Food Access and Recovery Grants

Columbia Basin Trust

Relevent Country: Canada

The Columbia Basin Trust’s Food Access and Recovery Grants is now open for applications to support community-led projects that increase access to affordable, quality, local food, with particular emphasis on supporting vulnerable populations.

This includes projects that support creating or enhancing communal growing/processing spaces and diverting food that would otherwise be wasted.

Funding Information 

  • Up to 85 per cent of total project costs can be requested from the Trust.
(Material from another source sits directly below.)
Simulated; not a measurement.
{"formula": "PbCu2O2", "space_group": "C2/c", "property": "relaxed structure and ground state", "method": {"name": "SCAN", "program": "VASP 6.6.1", "in_general": "The crystal is relaxed with density functional theory in VASP, a plane-wave PAW code, using SCAN, a meta-GGA functional, with spin. DFT starts from a learned potential's guess (PET-MAD or PET-OMat) where that lies near the starting structure, and from the starting structure too where the guess goes far. A few collinear magnetic orders are tried wherever a moment survives, and the relaxation keeps the starting symmetry unless such an order lowers it. All this is at 0 K, for perfectly ordered crystals, without zero-point energy, spin–orbit coupling, a Hubbard U or long-range dispersion forces. VASP gives the energies, forces and stresses, and our own optimiser moves the atoms and the cell, with the stress corrected for the finite cutoff.", "caveats": ["Spin–orbit coupling, which is left out, may narrow or close this gap. In our tests on 186 insulators with lead, pooled over methods from PBE and r²SCAN to hybrids and G₀W₀, it took 0.3 eV off the gap in the median, and up to 1.4."]}, "structure": {"cell": {"a": 8.106, "b": 8.287, "c": 6.027, "beta": 132.65}, "sites": [["Pb", "4e", 0, 0.3793, 0.25], ["Cu", "4a", 0, 0, 0], ["Cu", "4c", 0.25, 0.25, 0], ["O", "8f", 0.1722, 0.1805, 0.2079]], "relaxed_in": "SCAN", "starting_structure": "a measured one from the Crystallography Open Database", "before_relaxation": {"space_group": "C2/c", "cell": {"a": 8.222, "b": 8.289, "c": 6.015, "beta": 132.62}, "sites": [["Pb", "4e", 0, 0.3725, 0.25], ["Cu", "4a", 0, 0, 0], ["Cu", "4c", 0.25, 0.25, 0], ["O", "8f", 0.1708, 0.1833, 0.2101]]}}, "values": {"volume_Å3_per_atom": 14.89, "density_g_per_cm3": 8.17, "formation_energy_eV_per_atom": -0.751, "band_gap_eV": 0.7, "least_direct_gap_eV": 0.84, "magnetic_order": "none"}, "measured": ["Measured at an unlisted temperature: a = 8.222 Å, b = 8.289 Å, c = 6.015 Å and β = 132.62° (Szillat and Teske, Zeitschrift für anorganische und allgemeine Chemie 620, 1307, 1994; COD 1535315). The relaxed volume is 1.3% smaller. In the measured cell, the relaxed fractional coordinates put every atom within 0.06 Å of its measured place."], "notes_on_the_results": {"notes": ["Relaxed PbCu₂O₂: space group C2/c, 10 atoms in the primitive cell, 14.89 Å³ per atom, 8.17 g/cm³", "Neighbours: Pb has 4 O (2 at 2.28 and 2 at 2.49 Å) [PbO₄, all to one side, with angles of 79, 84, 88 and 157°]. Cu1 has 2 O at 1.84 Å (180° apart) and 2 Cu at 2.90 Å. Cu2 has 2 O at 1.84 Å (180° apart) and 2 Cu at 2.90 Å. O has 2 Cu at 1.84 Å (104° apart) and 2 Pb at 2.28 and 2.49 Å. The shortest Pb–Cu distance is 3.38 Å and Pb–Pb 3.62 Å.", "Formation energy: −0.751 eV per atom, from fcc Pb (space group Fm-3m), fcc Cu (space group Fm-3m) and O₂ molecules.", "Magnetism: no moments survive from a start with parallel spins.", "Band gap (SCAN): 0.70 eV, indirect, from the zone-boundary point k = (0.5, 0.5, −0.5) to the zone-boundary point k = (0, 1, 0). The least direct gap is 0.84 eV, at the zone-boundary point k = (0, 1, 0). Spin–orbit coupling, which is left out, may narrow or close this gap. In our tests on 186 insulators with lead, pooled over methods from PBE and r²SCAN to hybrids and G₀W₀, it took 0.3 eV off the gap in the median, and up to 1.4. Here k is in the reciprocal axes of the conventional cell."]}, "run_times": {"this_calculation": ["VASP, SCAN single point (10 atoms, 32 k-points, spin-polarised, light settings): 5.0 min on 4 vCPUs (Intel Xeon).", "VASP, SCAN single point, 2 runs (10 atoms): 3.1 min (128 k-points) and 3.1 min (5×5×5 k-mesh) on 16 vCPUs (Intel Xeon).", "The learned potential PET-OMat, finite-difference Hessian to precondition DFT's relaxation (10 atoms): 9 s on 4 vCPUs (AMD EPYC).", "VASP, SCAN relaxation (10 atoms, 4×4×4 k-mesh, 4 steps): 7.9 min on 16 vCPUs (AMD EPYC).", "VASP, SCAN single point with band energies (10 atoms, 5×5×5 k-mesh, bands at 329 k-points): 15 min on 16 vCPUs (AMD EPYC).", "Together these used 8.2 vCPU-hours."]}}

There is no maximum amount for grant requests; however, they anticipate that many successful projects will be in the range of up to $80,000.

 

Types of Projects Eligible

Capital purchases to support Food Access and Recovery Projects in one of the following Project Categories:

  • Developing new or enhancing existing local, community growing spaces for use by members of the public (e.g., community garden spaces, chicken coops, noncommercial greenhouses, egg incubators, seed bank/distribution, rooftop gardens, vertical farming, etc.);
  • Creating opportunities for traditional teaching techniques to protect cultural practices; (e.g., traditional plant knowledge or wild meat processing techniques);
  • Redistributing local and, where applicable, non-local food waste (e.g. from a landfill, grocery stores, community fruit trees or garden or local farm or orchard) to individuals, families, and/or community agencies that serve vulnerable populations (e.g. food bank, community kitchen);
  • Integrating improved technology to create efficiencies in, or expand upon, existing community-led food production and/or recovery; and
  • Upgrading infrastructure to improve operations of existing, community-led food production and/or recovery.
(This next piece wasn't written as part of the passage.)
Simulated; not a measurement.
{"formula": "TaVRu", "space_group": "P4/nmm", "property": "relaxed structure and formation energy", "method": {"name": "r²SCAN", "program": "dft", "known_error": "On magnetic metals in our tests, it missed measured formation enthalpies by 0.08 eV per atom and volumes by 2% on average. Its competing phases and elements may have used any of our builds. Put on one zero, their energies agreed within 0.13 meV per atom in nine of ten, but about one magnetic run in fifty ended in another state."}, "notes": ["A learned potential took the relaxation's first steps, and DFT finished it. No distortion of lower symmetry was looked for, except any that an order of spins or orbitals brings, so the crystal may be unstable against one.", "The values with spin–orbit coupling rest on a further run, with no atom moved and the spins started along c. All the others leave it out.", "The hull is built from a list of measured and predicted phases of these elements, in the same method. Most of those were relaxed by a learned potential and then loosely by DFT, which in a few left the potential's cell as it was.", "In our tests the cohesive energies of 22 transition metals missed by 0.4 eV per atom on average, and a compound carries its elements' errors in proportion.", "The states at the Fermi level are averaged over about 0.1 eV.", "The formation energy is relative to bcc Ta, bcc V and hcp Ru.", "Our list of phases has no other structure of this formula, so none was compared."], "caution": "Some of these results are doubtful; see the notes after them.", "structure": {"origin_choice": 2, "cell": {"a": 3.074, "c": 9.482}, "sites": [["Ta", "2c", 0.25, 0.25, 0.0971], ["V", "2c", 0.25, 0.25, 0.428], ["Ru", "2c", 0.25, 0.25, 0.736]], "relaxed_in": "r²SCAN", "before_relaxation": {"source": "a calculated one from the Alexandria database", "space_group": "P4/nmm", "origin_choice": 2, "cell": {"a": 3.096, "c": 9.511}, "sites": [["Ta", "2c", 0.25, 0.25, 0.0968], ["V", "2c", 0.25, 0.25, 0.4297], ["Ru", "2c", 0.25, 0.25, 0.7355]]}}, "values": {"formation_energy_eV_per_atom": -0.331, "energy_above_hull_meV_per_atom": 56, "cohesive_energy_eV_per_atom": 6.64, "band_gap_eV": 0.0, "states_at_fermi_level_per_eV_per_atom": 0.57, "unenhanced_sommerfeld_coefficient_mJ_per_K2_per_mol_of_atoms": 1.34, "density_g_per_cm3": 12.34, "volume_Å3_per_atom": 14.93, "magnetic_order": "ferromagnetic", "kind_of_order_is_decided_in_this_method": false, "net_moment_μB_per_formula_unit": 0.37, "formation_energy_with_spin_orbit_eV_per_atom": -0.337, "band_gap_with_spin_orbit_eV": 0.0, "states_at_fermi_level_with_spin_orbit_per_eV_per_atom": 0.55, "dimensions_of_bonding": 3, "is_polar": false, "nearest_neighbours_Å": {"V–V": 2.57, "V–Ru": 2.67, "Ta–Ru": 2.69}, "neighbours": {"Ta": "5 Ru (4 at 2.69 and 1 at 3.42 Å), 8 Ta (4 at 2.85 and 4 at 3.07 Å) and 1 V at 3.14 Å", "V": "8 V (4 at 2.57 and 4 at 3.07 Å), 5 Ru (4 at 2.67 and 1 at 2.92 Å) and 1 Ta at 3.14 Å", "Ru": "5 V (4 at 2.67 and 1 at 2.92 Å), 5 Ta (4 at 2.69 and 1 at 3.42 Å) and 4 Ru at 3.07 Å"}, "lowest_mixture_of_other_formulas": [{"formula": "Ta3VRu2", "space_group": "Cmmm", "share_of_atoms": 0.667, "formation_energy_eV_per_atom": -0.393, "structure_is_from": "our own calculations"}, {"formula": "V2Ru", "space_group": "I4/mmm", "share_of_atoms": 0.333, "formation_energy_eV_per_atom": -0.374, "structure_is_from": "OQMD"}], "energy_above_that_mixture_meV_per_atom": 56}, "notes_on_the_results": {"notes": ["The magnetic order is undecided, since the lowest states are too close to rank with confidence. DFT often gives a metal weak moments that the real one lacks, so this one's may not be real."]}, "run_times": {"relaxation_and_ground_state": ["The learned potential PET-OMat, first guess at the structure, which DFT may not use (6 atoms): 10 s on 4 vCPUs (AMD EPYC).", "r²SCAN single point, 7 runs: from 6 s (6 atoms, 384 k-points, light settings) to 36 s (6 atoms, 1,024 k-points, spin-polarised) on 4 vCPUs, summing to 2.0 min.", "r²SCAN single point, 2 runs (12 atoms, spin-polarised): 9 s (512 k-points) and 16 s (192 k-points, light settings) on 16 vCPUs.", "r²SCAN relaxation, 3 runs (spin-polarised): from 16 s (6 atoms, 1,024 k-points, 5 steps) to 38 s (12 atoms, 512 k-points, 5 steps) on 16 vCPUs (Intel Xeon), summing to 75 s.", "r²SCAN single point, 3 runs (spin-polarised, light settings): from 47 s (12 atoms, 196 k-points) to 2.1 min (6 atoms, 384 k-points) on 4 vCPUs, summing to 4.2 min.", "r²SCAN single point with band energies (6 atoms, 1,024 k-points, bands at 234 k-points, spin-polarised): 21 s on 16 vCPUs (Intel Xeon).", "r²SCAN single point with density of states (6 atoms, 200 k-points, 1,600-point k-mesh for the density of states, spin-polarised): 21 s on 4 vCPUs (Intel Xeon).", "r²SCAN+SOC single point with density of states (6 atoms, 200 k-points, 1,600-point k-mesh for the density of states): 33 s on 16 vCPUs (Intel Xeon).", "Together these used 68 vCPU-minutes."]}}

Note: Improvements to physical infrastructure are only eligible if they occur on non-profit, local government or First Nations land with established long-term use/operating agreements (minimum three years) and partnerships.

Eligibility Criteria

  • Eligible applicants include registered non-profits, local governments and First Nations in the Columbia Basin Trust region.
  • Applicants operating outside the Basin must partner with community-based organizations operating within the region and must show that the project benefits residents of the Basin.
  • These grants are not intended to support the commercial production of food.